This Metric Is Influenced By Unemployment, Savings And Discretionary Income.
The Latest "Stats" Are Not Encouraging.
Furthermore, the decrease in private salaries and wages was the ninth in tenth months, driven by factors such as the high unemployment rate of 9.5% along with the steady decline in the average production workweek to 33 hours, which is the lowest on record since recordkeeping began during the Lyndon Johnson Administration and is being driven by layoffs as well as substitution of part-time labor.
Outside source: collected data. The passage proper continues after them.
rhombohedral Ge3 O12 Pb3 W1 (R3), -1% biaxial strain in the (0001) plane | PBE0@PBE | calculated bandgap energy 5.58 eV
α-Ga2O3 (R-3c) | GGA-PBEsol | calculated bandgap energy 2.20 eV; vs experimental value: band gap 5.1 eV (α, corundum)
trigonal Bi1 Cu1 Pd1 Sn1 (P3m1), on the lattice of AuCuSnBi | WC | calculated bandgap energy 0.00 eV
Na2HI (P4/mmm), at 1 GPa | PBE0@PBE | calculated bandgap energy 2.57 eV
tetragonal ordered Mo0.5W0.5O3 (P4mm), -1.2% biaxial strain in the (110) plane | WC (remark: doubtful: the cells may differ in a second way, such as a distortion that only some of them made, so their differences needn't come from the stated change) | calculated bandgap energy 0.25 eV
Mn2FeCo (Pmm2) | r²SCAN (remark: doubtful) | calculated bandgap energy 0.00 eV
orthorhombic ordered Sn0.5Ge0.5O2 (Pmn2_1), -2.4% biaxial strain in the (001) plane | GW (G0W0@PBEsol) | calculated bandgap energy 2.56 eV
monoclinic Cu1 I1 Te2 (P2_1/c) | HSEsol | calculated bandgap energy 1.42 eV; vs experimental value: optical gap 1.2 eV (single crystal, 298 K, spectral reflectance)
tetragonal C1 Ge2 Sn1 Ta2 (I-4m2) | LAK | calculated bandgap energy 0.00 eV
B2NP (Cm), -0.75% biaxial strain in the (001) plane | HSE06@PBE | calculated bandgap energy 1.52 eV
orthorhombic Al2 O6 Pb1 Ti1 (Imm2), on the lattice of PbAl2HfO6 | LAK | calculated bandgap energy 1.70 eV
tetragonal Co3 Fe4 Ni1 (I4/mmm), +2.4% biaxial strain in the (100) plane | rVV10 | calculated bandgap energy 0.00 eV
tetragonal lutetium(III) oxide (Lu2O3) (P-4m2) | HSE | calculated bandgap energy 2.64 eV; vs experimental value: Lu2O3 (cubic, Ia-3): band gap 5.8 eV
cubic Cr1 O3 Pb1 (Pm-3m) | HSE (remark: not the ground state) | calculated bandgap energy 0.00 eV
Sn2SSe3 (P3m1), -0.75% biaxial strain in the (0001) plane | PBE+D3(BJ) | calculated bandgap energy 0.55 eV
rhombohedral ordered Hf0.5Zr0.5O2 (R-3m) | WC | calculated bandgap energy 3.43 eV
Calculated properties

Calculations on an ordered monolayer of the alkyne C6H10 (R-C≡CH → RCC* + ½ H2, R = butyl) on pristine (110) facet of W (4.04 molecules per square nanometre, with 2 in the computational cell) with optB88-vdW on rev-vdW-DF2 geometries (remark: this kind of calculation missed its lab check; such changes were mostly too negative; noisy by about 0.05 eV) yield a coating-induced work function change of -1.00 eV. With rev-vdW-DF2, we obtain for Ir(111) with one top-layer Ir atom replaced by Mo a perpendicular height of molybdenum measured from the outermost atoms of the clean surface of -0.01 Å, an off-center displacement of Mo of 0.01 Å, a shortest Mo–Ir distance of 2.64 Å, a Bader net atomic charge Q(Mo) of 1.01 e and a largest atomic displacement in the host lattice of 0.04 Å.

Calculated properties

Within r2SCAN+rVV10, the (001) surface of CuIn2AsTe2 (I-4m2) (remark: may be polar) is found to have a surface energy γ of 0.99 J/m2.

Within r2SCAN, the L21 Au₂HfIn (110) surface is found to have a surface energy γ of 1.12 J/m2.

Economic headwinds indeed.
I'm sick of the whole sorry system & am deliberately not purchasing anything from big business.......... I'm saving all my worthless dollars !
This is as planned IMHO
Only to a point though. For me standard of living means things like comfort, culture, healthcare, education, intelligent debate, scientific and technological progress. So what disposable incomes are plunging? Do people really need mcmansions, multiple gas guzzlers, flat screens, designer clothes etc?
The US is facing a similar scenario to Japan in the '90s. Did their living standards fall? Go to Japan and see for yourself, they live quite well, sensibly, but judged on the criteria I listed well. (better than the US on all but comfort IMO, which is understandable given there is more inhabitable space in an average US state than all of Japan - for 130m people.)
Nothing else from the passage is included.